▶ [Work order]:
Answer the following questions from the text on a Yellowstone trip below.
(a) How far into the road trip did the narrator see the road construction sign?
(b) For which campground did the travelers set out late?
(c) What food did the narrator cook on the bluff overlooking Yellowstone Lake?
━━ Text under study
Natalie Ogbourne

Expect Delays and Great Scenery

Eighteen hours into a twenty-hour road trip from our door to Yellowstone’s South Entrance, my high spirits tumbled at the sight of a sign. A happy-looking sign, it cast a shadow on my plan to get off the road and onto the trail as quickly as possible. It read: Expect delays and great scenery.

It was a road construction sign in disguise. And I understood why.

In Iowa, where I live, open roads and flat terrain allow travelers in construction zones to slow more often than stop. When a full stop is required, it’s usually short, and governed by a traffic light rather than a pilot car. Pilot cars are more common in the mountains, where the roads are winding, the stops long, and patience is not simply a virtue—it’s a survival skill.

That day in the mountains, I was all about the scenery. I was there for the scenery. I just wasn’t interested in delays. Of any kind.

The me I take on vacation is not that dissimilar from the me that lives at home. No version of me likes to wait. For anything.

But you know what? We didn’t have to. Before long we were out on the trail, the sign nothing more than a distant memory.

After a busy day of seeing and doing All The Things, we were late in setting out for Bridge Bay campground to procure a campsite for the night. After a summer season of working in the park, I knew the hard truth about camping: Yellowstone’s campgrounds fill early. Securing a site is better done early in the day than late.

Within just a couple miles of the campground, we found ourselves in a long, snaking line of stationary vehicles. It didn’t have the look of one of Yellowstone’s bear-induced traffic jams but we couldn’t see the source of the blockage. We had no idea what the holdup was. We didn’t know how long we would be sitting there, waiting, and my angst about not finding a campsite was increasing by the minute. After a while, J–always more easy-going than I– suggested we turn around and make dinner at a small picnic area overlooking the lake just a few miles back.

I was torn. I could embrace the delay and enjoy the scenery or I could insist that we stay put and watch the clock.

I didn’t want to embrace the day or enjoy the scenery. I wanted–I expected–to go where I wanted to go and do what I wanted to do. Now. Not later. This is a hard truth to face, one I might not so easily recognize in the familiar landscape of my life. God, though, he uses simple things in beautiful places to help me see things differently.

We turned around.

In the waning light, my husband and I carted our Coleman stove and our cooler to a table on a bluff overlooking Yellowstone Lake. I browned pinenuts and prepared pasta to the soundtrack of waves meeting the shore, and J explored in his natural habitat: the rocks above the water. An hour later, when the snarled traffic finally loosened, freeing vehicles to whiz by, we lingered in our solitary place among the pines long after our leisurely dinner was done.
━━━━
━━ Dataset section
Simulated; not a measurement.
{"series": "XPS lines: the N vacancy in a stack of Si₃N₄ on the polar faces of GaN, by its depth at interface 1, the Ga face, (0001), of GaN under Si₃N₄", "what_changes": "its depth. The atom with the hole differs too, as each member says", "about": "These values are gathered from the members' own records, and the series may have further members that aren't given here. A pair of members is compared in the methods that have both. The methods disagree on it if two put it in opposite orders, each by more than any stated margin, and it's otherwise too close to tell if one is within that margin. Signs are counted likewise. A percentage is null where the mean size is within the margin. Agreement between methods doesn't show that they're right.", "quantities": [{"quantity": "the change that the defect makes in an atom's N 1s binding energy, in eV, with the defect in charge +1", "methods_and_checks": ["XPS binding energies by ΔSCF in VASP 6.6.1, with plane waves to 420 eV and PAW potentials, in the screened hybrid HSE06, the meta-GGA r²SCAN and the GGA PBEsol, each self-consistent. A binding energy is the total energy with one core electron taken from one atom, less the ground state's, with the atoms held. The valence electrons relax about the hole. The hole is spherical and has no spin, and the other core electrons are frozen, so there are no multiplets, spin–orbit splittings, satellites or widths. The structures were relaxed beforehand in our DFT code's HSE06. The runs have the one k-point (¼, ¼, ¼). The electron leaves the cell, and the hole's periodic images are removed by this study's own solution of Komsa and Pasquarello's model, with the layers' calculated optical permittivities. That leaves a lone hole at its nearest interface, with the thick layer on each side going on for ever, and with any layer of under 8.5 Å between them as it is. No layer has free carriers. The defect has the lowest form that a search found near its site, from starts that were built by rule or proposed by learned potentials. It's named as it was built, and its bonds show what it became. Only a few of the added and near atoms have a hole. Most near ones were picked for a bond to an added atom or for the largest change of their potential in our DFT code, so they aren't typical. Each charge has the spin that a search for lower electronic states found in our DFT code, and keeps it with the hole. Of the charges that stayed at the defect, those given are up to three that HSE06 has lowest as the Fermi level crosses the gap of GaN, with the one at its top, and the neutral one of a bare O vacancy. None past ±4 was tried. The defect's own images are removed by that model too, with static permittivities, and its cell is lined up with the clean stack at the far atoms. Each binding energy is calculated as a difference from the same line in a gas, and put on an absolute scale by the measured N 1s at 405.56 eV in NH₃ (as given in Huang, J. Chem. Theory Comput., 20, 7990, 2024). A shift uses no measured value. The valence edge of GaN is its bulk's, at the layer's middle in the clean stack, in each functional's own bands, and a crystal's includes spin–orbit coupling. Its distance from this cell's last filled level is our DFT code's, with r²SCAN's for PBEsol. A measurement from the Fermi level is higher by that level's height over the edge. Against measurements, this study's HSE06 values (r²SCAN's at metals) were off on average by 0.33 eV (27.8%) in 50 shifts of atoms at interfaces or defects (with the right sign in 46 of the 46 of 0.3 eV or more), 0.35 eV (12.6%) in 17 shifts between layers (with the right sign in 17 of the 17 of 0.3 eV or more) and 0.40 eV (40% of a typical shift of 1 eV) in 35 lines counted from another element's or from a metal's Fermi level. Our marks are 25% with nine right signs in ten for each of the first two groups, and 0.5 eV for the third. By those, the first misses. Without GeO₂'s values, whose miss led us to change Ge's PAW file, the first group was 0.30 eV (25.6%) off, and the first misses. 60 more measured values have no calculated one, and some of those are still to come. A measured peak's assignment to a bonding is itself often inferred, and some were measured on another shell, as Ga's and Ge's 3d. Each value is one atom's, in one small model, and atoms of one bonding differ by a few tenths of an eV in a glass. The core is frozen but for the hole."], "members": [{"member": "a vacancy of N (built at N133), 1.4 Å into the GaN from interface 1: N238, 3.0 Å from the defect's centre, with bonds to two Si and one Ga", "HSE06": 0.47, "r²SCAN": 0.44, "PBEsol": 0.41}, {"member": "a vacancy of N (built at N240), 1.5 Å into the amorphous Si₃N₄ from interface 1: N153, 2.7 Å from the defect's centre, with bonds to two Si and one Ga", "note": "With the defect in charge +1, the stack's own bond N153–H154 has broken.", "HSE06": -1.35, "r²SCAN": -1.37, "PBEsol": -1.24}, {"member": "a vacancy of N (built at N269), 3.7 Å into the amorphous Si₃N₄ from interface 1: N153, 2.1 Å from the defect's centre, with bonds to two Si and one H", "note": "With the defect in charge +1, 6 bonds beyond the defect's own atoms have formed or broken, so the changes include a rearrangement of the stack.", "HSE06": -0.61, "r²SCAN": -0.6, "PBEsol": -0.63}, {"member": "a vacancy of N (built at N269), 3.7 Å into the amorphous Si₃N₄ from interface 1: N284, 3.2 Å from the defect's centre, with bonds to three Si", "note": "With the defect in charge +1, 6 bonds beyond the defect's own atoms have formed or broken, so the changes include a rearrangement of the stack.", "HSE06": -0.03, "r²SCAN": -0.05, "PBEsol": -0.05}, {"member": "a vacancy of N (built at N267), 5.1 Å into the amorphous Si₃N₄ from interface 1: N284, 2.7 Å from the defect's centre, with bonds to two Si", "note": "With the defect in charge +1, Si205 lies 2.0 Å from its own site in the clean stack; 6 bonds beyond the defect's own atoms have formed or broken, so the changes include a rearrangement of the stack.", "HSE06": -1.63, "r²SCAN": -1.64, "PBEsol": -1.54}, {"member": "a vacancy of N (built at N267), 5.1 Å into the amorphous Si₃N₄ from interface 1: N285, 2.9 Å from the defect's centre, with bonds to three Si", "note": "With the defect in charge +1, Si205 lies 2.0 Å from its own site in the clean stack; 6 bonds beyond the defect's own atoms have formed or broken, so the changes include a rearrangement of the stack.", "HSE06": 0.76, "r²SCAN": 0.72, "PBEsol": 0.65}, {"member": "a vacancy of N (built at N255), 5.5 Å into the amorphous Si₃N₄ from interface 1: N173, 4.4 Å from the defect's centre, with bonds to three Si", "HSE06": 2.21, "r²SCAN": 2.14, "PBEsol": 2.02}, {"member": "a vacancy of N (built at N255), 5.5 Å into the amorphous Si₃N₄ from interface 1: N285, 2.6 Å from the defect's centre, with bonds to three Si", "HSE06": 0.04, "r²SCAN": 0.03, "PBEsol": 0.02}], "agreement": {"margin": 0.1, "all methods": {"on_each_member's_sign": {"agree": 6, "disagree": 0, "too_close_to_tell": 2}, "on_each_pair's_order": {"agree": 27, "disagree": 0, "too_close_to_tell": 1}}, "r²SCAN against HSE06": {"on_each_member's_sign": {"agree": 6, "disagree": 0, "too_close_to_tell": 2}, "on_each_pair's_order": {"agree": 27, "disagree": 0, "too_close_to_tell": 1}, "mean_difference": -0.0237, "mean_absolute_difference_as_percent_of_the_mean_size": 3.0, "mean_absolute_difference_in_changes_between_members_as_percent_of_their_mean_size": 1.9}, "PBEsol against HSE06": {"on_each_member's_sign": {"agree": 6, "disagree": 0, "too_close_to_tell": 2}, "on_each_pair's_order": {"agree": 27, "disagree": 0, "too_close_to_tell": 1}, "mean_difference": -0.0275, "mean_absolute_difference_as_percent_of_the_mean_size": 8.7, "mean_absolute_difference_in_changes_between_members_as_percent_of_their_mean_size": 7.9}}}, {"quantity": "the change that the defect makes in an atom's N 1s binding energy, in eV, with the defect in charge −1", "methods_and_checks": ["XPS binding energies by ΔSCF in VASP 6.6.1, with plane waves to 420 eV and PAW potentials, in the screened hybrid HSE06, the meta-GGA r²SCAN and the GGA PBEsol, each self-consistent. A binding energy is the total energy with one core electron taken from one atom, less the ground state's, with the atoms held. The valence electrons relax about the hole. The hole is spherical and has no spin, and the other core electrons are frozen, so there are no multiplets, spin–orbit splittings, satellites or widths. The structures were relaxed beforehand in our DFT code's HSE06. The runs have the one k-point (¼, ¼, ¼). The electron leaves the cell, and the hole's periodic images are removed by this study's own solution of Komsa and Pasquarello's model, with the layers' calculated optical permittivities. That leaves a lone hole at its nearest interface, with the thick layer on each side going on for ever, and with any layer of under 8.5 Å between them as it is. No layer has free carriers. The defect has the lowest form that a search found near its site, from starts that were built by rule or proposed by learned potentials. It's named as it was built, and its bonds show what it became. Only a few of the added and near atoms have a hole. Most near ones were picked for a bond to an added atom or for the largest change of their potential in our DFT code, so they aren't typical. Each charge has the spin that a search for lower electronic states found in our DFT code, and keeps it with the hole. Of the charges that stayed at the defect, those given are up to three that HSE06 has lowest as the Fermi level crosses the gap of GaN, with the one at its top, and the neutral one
━━━━
▶ [Answer for the task]:
(a) Eighteen hours into the twenty-hour trip.
(b) Bridge Bay campground.
(c) Pinenuts and pasta.